You haven't been paying attention...but then this nothing new.

Airbus has basically withdrawn the A350 because it must be re-designed due
to customer rejection.
It will take a while to decide if it can save what it has or if they will
completely re-design the whole aircraft.

Don't forget how the A350 came about. First Airbust said they weren't
concerned about the 787. After Boeing started killing Airbust's biz, Airbust
decided that maybe they should come up with something. So they basically
dressed up a pig's ear and called it a silk purse...massaged existing
designs.

So if the choice for the Russkies is between the 787 and A350, the choice is
obviously the 787. The A350 essentially doesn't exist. Not even Airbust
knows what it will be.

I'm not sure how big the Russian aircraft market is anyway. They have 140
million people now and that's projected to drop to 100 million. Still they
have to buy foriegn-made cuz Russian jetliners can't meet European and
American standards. They can go to places like Cuba and Kazakhstan though.

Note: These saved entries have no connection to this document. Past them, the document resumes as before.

Calculated properties

Compound  Symmetry  Functional  Result
LaYZn2As2O2  P4mm  r2SCAN  root-mean-square displacement of La along one axis at 298 K 0.078 Å; root-mean-square displacement of Y along one axis at 298 K 0.081 Å; root-mean-square displacement of Zn along one axis at 298 K 0.108 Å; root-mean-square displacement of As along one axis at 298 K 0.093 Å; root-mean-square displacement of O along one axis at 298 K 0.084 Å
Sc4Zr3O12  P-1  r2SCAN  root-mean-square displacement of Sc along one axis at 298 K 0.071 Å; root-mean-square displacement of Zr along one axis at 298 K 0.063 Å; root-mean-square displacement of O along one axis at 298 K 0.080 Å
monoclinic MgCuLaSe3  P2_1/m, No. 11  r2SCAN  root-mean-square displacement of La along one axis at 298 K 0.092 Å; root-mean-square displacement of Cu along one axis at 298 K 0.118 Å; root-mean-square displacement of Mg along one axis at 298 K 0.113 Å; root-mean-square displacement of Se along one axis at 298 K 0.095 Å
Na3YBr6  P21/c  r²SCAN+rVV10  root-mean-square displacement of Na along one axis at 298 K 0.204 Å; root-mean-square displacement of Y along one axis at 298 K 0.131 Å; root-mean-square displacement of Br along one axis at 298 K 0.169 Å
TlSrPS4  Pnma  r²SCAN+rVV10  root-mean-square displacement of Tl along one axis at 298 K 0.176 Å; root-mean-square displacement of Sr along one axis at 298 K 0.138 Å; root-mean-square displacement of P along one axis at 298 K 0.118 Å; root-mean-square displacement of S along one axis at 298 K 0.141 Å
SrMgCo(PO4)2  P-1  r²SCAN+U  root-mean-square displacement of Sr along one axis at 298 K 0.092 Å; root-mean-square displacement of Mg along one axis at 298 K 0.110 Å; root-mean-square displacement of Co along one axis at 298 K 0.083 Å; root-mean-square displacement of P along one axis at 298 K 0.077 Å; root-mean-square displacement of O along one axis at 298 K 0.098 Å
CsMnF4·2H2O  C2/c  r²SCAN+U  root-mean-square displacement of Cs along one axis at 298 K 0.165 Å; root-mean-square displacement of Mn along one axis at 298 K 0.129 Å; root-mean-square displacement of O along one axis at 298 K 0.168 Å; root-mean-square displacement of H along one axis at 298 K 0.192 Å; root-mean-square displacement of F along one axis at 298 K 0.166 Å
rhombohedral GaF3  -  r2SCAN  root-mean-square displacement of Ga along one axis at 298 K 0.070 Å; root-mean-square displacement of F along one axis at 298 K 0.097 Å
delafossite ScCuO2  R-3m, No. 166  r2SCAN  root-mean-square displacement of Cu along one axis at 298 K 0.120 Å; root-mean-square displacement of Sc along one axis at 298 K 0.075 Å; root-mean-square displacement of O along one axis at 298 K 0.077 Å
orthorhombic BaB4Se7  Pmn2_1, No. 31  r2SCAN  root-mean-square displacement of Ba along one axis at 298 K 0.112 Å; root-mean-square displacement of B along one axis at 298 K 0.084 Å; root-mean-square displacement of Se along one axis at 298 K 0.082 Å
cubic K2PbNiN6O12  Fm-3, No. 202  r²SCAN+U  root-mean-square displacement of K along one axis at 298 K 0.194 Å; root-mean-square displacement of Pb along one axis at 298 K 0.103 Å; root-mean-square displacement of Ni along one axis at 298 K 0.094 Å; root-mean-square displacement of N along one axis at 298 K 0.117 Å; root-mean-square displacement of O along one axis at 298 K 0.154 Å
Ba2Sc2(B2O5)(BO3)2  C2/c  r2SCAN  root-mean-square displacement of Ba along one axis at 298 K 0.099 Å; root-mean-square displacement of Sc along one axis at 298 K 0.078 Å; root-mean-square displacement of B along one axis at 298 K 0.081 Å; root-mean-square displacement of O along one axis at 298 K 0.105 Å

"captain." <spammersmustdie@xxxxxxx> wrote in message
news:nZxgg.10102$I61.4412@xxxxxxxxxxx

- on one of your favorite subjects as of late:

http://www.sptimes.ru/index.php?action_id=2&story_id=17774

Boeing Pledges $27Bln For Russia Investments


MOSCOW - U.S. planemaker Boeing is planning on sharply raising its
investments in Russia, to $27 billion over the next 30 years, the company
announced in a statement Wednesday, as it continues to spar with
arch-rival Airbus over a $3 billion contract from state-owned airline
Aeroflot.

Sergei Kravchenko, Boeing's head in Russia and the Commonwealth of
Independent States, said his firm would spend $18 billion on titanium
products, $5 billion on intellectual, engineering and service projects and
$4 billion on contracts with other Boeing divisions, according to the
statement.

Boeing says it has invested around $3 billion in Russia in the decade up
to 2005.

"We have extensive experience of investment and partnership with the best
representatives of the Russian industry," he said. "We see huge potential
in expanding this bilateral cooperation and equal partnership."

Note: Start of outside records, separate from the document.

{"compound": "Ta4CrC5", "space_group": "R-3m", "method": "LDA", "remark": "doubtful: it includes the strain energy of another functional's geometry", "formation energy [eV per atom]": -0.48}
{"compound": "Ga7P4As3", "space_group": "R3m", "method": "LDA", "formation energy [eV per atom]": -0.36}
{"compound": "MgCu2TiO4", "space_group": "P-6m2", "method": "PBE", "formation energy [eV per atom]": -1.65}
{"compound": "Cr2RuB2", "space_group": "Cmcm", "method": "PBE", "formation energy [eV per atom]": -0.37}
{"compound": "Ca2ZrSnO6", "space_group": "I4/m", "method": "r2SCAN", "formation energy [eV per atom]": -3.03}
{"compound": "NiPt", "space_group": "R-3m", "method": "LAK", "remark": "doubtful: it includes the strain energy of another functional's geometry", "formation energy [eV per atom]": -0.21, "experiment": "NiPt (P4/mmm): formation enthalpy = -19 kJ/mol (298 K, calorimetry)"}
{"compound": "PbNdV2O5", "space_group": "P4/mmm", "method": "PBEsol", "formation energy [eV per atom]": -2.29}
{"compound": "ordered Si0.5Sn0.5", "space_group": "P6_3mc", "method": "LDA", "formation energy [eV per atom]": 0.15}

Calculated properties

an isolated pair of neutral Zr and In atoms, lowest electronic state found, relative to the separate atoms by scalar-relativistic PBE0 (remark: not checked against measurements) → interaction energy (0.3 Å apart) 11459.9 eV, interaction energy (0.35 Å apart) 7877.0 eV, interaction energy (0.4 Å apart) 5439.1 eV, interaction energy (0.45 Å apart) 3858.4 eV, interaction energy (0.5 Å apart) 2834.9 eV, interaction energy (0.6 Å apart) 1635.3 eV
antifluorite Rh2As, after r2SCAN structural relaxation by LAK + Boltzmann transport with a constant relaxation time (remark: the same calculation in r2SCAN missed its lab check on Hall coefficients for a constant mean free path) → ordinary weak-field Hall coefficient at 295 K (negative if electron-like) 2.15 ×10⁻¹⁰ m³/C
clean In2O3(111) surface of the bixbyite phase, ligand transfer O* + Hacac → O-H* + acac*, which hands acac to a top In atom (originally bonded to 5 O), 1.78 nm² supercell by transition-state theory on HSE06-D3(BJ)//r²SCAN+rVV10 (remark: not checked against measurements) → log10 of the rate constant of crossing the barrier in s⁻¹ (from the adsorbed state, 150 °C) 11.1, log10 of the rate constant of crossing the barrier in s⁻¹ (from the adsorbed state, 250 °C) 11.5, log10 of the rate constant of crossing the barrier in s⁻¹ (from the adsorbed state, 350 °C) 11.7
methyl-terminated OSG (SiCOH) with Me/Si ≈ 0.33 (Si30C10O55H30 cell), one HF molecule, at one cell's bottleneck, in a ring of 10 Si and 10 O atoms, centred 2.62 Å from the nearest atom of the undisturbed glass, closest contact H to H 2.14 Å, at the transition state by r²SCAN+rVV10 (remark: the glass is a bond-switching model) → harmonic wavenumber of the guest with the glass held still (highest mode) 3990 cm-1, harmonic wavenumber of the guest with the glass held still (2nd highest mode) 350 cm-1, harmonic wavenumber of the guest with the glass held still (3rd highest mode) 150 cm-1, harmonic wavenumber of the guest with the glass held still (4th highest mode) 140 cm-1, harmonic wavenumber of the guest with the glass held still (5th highest mode) 40 cm-1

Chicago-based Boeing and its European rival Airbus are competing for a $3
billion plane order from Aeroflot, Russia's largest airline, which last
year said it would choose between Boeing's 787 Dreamliner and Airbus'
A350.

Airbus senior vice president Axel Krein said Feb. 21 that his Toulouse,
France-based company was in talks with Russian officials on $25 billion
worth of partnerships including development of new aircraft.

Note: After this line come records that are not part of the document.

Simulation summary

| compound | symmetry | method | remark | energy of mixing from Nb2CN and Nb2SiN in the Amm2 structure [meV/atom] |
|---|---|---|---|---|
| orthorhombic Nb6SiC2N3 | Amm2 | r2SCAN+rVV10 | doubtful: it includes the strain energy of another functional's geometry | 109.1 |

La3Tl (Pm-3m), +1% biaxial strain in the (001) plane; DFT (PBEsol); density of electronic states g(E) within roughly 0.2 eV on either side of the Fermi level: 1.381 states/eV per atom; energy relative to the unstrained structure: 0.954 meV atom⁻¹; average of the two in-plane principal stresses (tension taken as positive): 0.526 GPa
cubic perovskite FeBiO3; DFT (PBE) (remark: doubtful); density of electronic states g(E) within roughly 0.2 eV on either side of the Fermi level: 0.465 states/eV per atom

Simulation summary

Task: estimate the r²SCAN result for Os on Si's site in β-Si3N4 in P63/m (net spin 0 μB at charge 0 and 1 μB at charge -1) (remark: such energies were too low in their lab check).
Answer: Eem for electron capture at q = 0 (vertical, if radiative) 1.32 eV, Franck-Condon photoionization energy for electron release from charge -1 2.89 eV, vertical PL energy, valence band hole captured by the defect at q = -1 2.10 eV and vertical photoionisation energy for hole release from charge state 0 3.66 eV

Q: What does r²SCAN give for a pair made of Hf-site Zr and an O-site vacancy in monoclinic hafnium(IV) oxide (on the O site with 4 Hf neighbours at a mean 2.20 Å, net spin 1 μB at charge +1 and 0 μB at charge 0, in a metastable form at charge +1) (remark: the host also self-traps holes; such energies were too low in their lab check)?
A: The vertical PL energy, valence band hole captured by the defect at q = 0 is 2.00 eV and the vertical photoionisation energy for hole release from charge state +1 is 3.82 eV.

Q: What does r²SCAN give for a substitutional Nb impurity in diamond cubic elemental silicon in Fd-3m, No. 227 (net spin 1 μB at charge 0 and 2 μB at charge -1) (remark: such energies were too low in their lab check)?
A: The Eem for electron capture at q = 0 (vertical, if radiative) is 0.36 eV, the Franck-Condon photoionization energy for electron release from charge -1 is 0.42 eV, the vertical PL energy, valence band hole captured by the defect at q = -1 is 0.35 eV and the vertical photoionisation energy for hole release from charge state 0 is 0.41 eV.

Computed values

Calculations on InAl2P3 (Cmc21) ((001) in-plane biaxial strain of -2.25%, no out-of-plane cell relaxation) with DFT-PBE yield a calculated Eg^dir of 2.167 eV.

Computed values

- Cl⁺ fragment ion production via e⁻ + HfCl2(OH)2 → HfCl(OH)2 + Cl⁺ + 2e⁻ in the gas phase: CCSD(T)//ωB97X-D3(BJ) (remark: not checked against measurements) thermochemical threshold E_th(0 K) 18.20 eV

"This is not a reply to Airbus' $25 billion proposal," Kravchenko said.
"These are concrete plans for cooperation work we already have in Russia."

Boeing's design center in Moscow contracts out work, with 1,200 Russian
engineers helping develop wing flaps and the nose section of the planned
787 model.

Boeing planes account for 81 percent of the foreign jet fleet of the
post-Soviet CIS, including 76 percent of Russia's currently operating 97
foreign-made jets.

Apart from selling and servicing its planes, Boeing also buys titanium
parts from Russia.

In April, Boeing and Russia's VSMPO-Avisma, the world's biggest titanium
producer, formed a joint venture to supply the U.S. company with
components for its new Dreamliner jets.

Boeing has said annual orders for titanium products for its B-787
Dreamliner jets would reach about $1.5 billion in the next few years.